Work required: Of the entries below, return exactly those lines that fall between the one containing "CHGNet 0.3.0 (machine-learned" and the one containing "DFT (LDA) run", the two end lines included.

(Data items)
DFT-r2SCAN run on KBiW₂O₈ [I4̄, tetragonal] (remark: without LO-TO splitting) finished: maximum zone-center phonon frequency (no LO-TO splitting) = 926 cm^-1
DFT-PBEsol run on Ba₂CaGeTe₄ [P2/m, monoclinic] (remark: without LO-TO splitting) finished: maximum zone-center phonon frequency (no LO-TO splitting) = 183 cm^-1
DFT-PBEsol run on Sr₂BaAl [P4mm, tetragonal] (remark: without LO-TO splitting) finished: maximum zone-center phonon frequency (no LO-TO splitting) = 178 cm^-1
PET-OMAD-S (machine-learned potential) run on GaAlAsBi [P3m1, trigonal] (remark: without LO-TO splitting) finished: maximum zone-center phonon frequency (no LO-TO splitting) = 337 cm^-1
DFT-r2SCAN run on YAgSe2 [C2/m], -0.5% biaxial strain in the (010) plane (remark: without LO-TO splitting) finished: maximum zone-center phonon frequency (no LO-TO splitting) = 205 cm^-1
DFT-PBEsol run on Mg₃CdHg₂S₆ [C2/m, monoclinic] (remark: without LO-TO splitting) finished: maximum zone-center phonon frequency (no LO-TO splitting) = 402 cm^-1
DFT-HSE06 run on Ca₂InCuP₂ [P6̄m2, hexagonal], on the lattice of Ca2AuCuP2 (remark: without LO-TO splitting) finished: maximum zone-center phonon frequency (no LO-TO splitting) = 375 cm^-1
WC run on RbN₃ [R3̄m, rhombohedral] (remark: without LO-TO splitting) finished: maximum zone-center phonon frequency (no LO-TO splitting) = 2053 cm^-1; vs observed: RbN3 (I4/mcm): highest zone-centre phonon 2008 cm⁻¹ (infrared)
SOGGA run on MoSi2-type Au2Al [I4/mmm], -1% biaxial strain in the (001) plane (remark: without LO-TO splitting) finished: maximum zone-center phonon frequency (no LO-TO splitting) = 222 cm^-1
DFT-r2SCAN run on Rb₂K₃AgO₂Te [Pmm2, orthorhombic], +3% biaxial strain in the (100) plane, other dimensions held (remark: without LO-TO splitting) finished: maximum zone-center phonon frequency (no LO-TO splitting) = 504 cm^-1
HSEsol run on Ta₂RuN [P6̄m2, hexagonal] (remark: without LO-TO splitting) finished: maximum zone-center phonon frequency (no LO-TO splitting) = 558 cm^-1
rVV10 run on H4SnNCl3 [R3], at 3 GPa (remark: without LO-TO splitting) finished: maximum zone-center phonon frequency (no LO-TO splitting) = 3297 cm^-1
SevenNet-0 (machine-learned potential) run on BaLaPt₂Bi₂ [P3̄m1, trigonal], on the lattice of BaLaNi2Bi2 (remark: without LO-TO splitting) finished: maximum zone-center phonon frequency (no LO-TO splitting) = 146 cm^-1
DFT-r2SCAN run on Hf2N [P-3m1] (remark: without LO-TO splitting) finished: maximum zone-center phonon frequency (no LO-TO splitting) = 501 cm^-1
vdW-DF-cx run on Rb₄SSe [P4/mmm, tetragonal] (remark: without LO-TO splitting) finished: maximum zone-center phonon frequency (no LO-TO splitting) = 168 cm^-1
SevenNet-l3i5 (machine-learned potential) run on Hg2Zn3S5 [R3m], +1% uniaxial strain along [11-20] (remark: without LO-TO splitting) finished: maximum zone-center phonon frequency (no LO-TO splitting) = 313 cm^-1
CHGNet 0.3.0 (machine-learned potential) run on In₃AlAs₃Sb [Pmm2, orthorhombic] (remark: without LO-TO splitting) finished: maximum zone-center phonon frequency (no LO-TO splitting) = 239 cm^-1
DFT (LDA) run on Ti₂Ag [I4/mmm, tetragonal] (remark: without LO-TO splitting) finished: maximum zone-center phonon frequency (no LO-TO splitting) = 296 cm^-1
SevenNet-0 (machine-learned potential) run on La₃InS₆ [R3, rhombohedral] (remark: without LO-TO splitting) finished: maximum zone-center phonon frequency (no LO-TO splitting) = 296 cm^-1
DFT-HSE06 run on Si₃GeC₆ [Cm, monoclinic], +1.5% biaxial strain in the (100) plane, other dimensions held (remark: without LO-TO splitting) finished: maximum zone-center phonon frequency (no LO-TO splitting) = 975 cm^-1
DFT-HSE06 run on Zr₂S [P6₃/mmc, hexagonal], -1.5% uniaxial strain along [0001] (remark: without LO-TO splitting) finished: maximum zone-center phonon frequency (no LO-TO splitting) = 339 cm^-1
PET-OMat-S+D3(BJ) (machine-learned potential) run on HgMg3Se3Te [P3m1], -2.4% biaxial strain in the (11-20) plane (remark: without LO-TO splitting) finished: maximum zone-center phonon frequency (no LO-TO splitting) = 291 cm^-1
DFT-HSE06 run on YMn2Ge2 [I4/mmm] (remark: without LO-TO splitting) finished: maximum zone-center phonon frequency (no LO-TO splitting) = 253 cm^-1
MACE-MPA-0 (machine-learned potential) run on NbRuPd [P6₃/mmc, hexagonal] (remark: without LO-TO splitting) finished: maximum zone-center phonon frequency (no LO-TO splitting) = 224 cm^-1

Response area:
CHGNet 0.3.0 (machine-learned potential) run on In₃AlAs₃Sb [Pmm2, orthorhombic] (remark: without LO-TO splitting) finished: maximum zone-center phonon frequency (no LO-TO splitting) = 239 cm^-1
DFT (LDA) run on Ti₂Ag [I4/mmm, tetragonal] (remark: without LO-TO splitting) finished: maximum zone-center phonon frequency (no LO-TO splitting) = 296 cm^-1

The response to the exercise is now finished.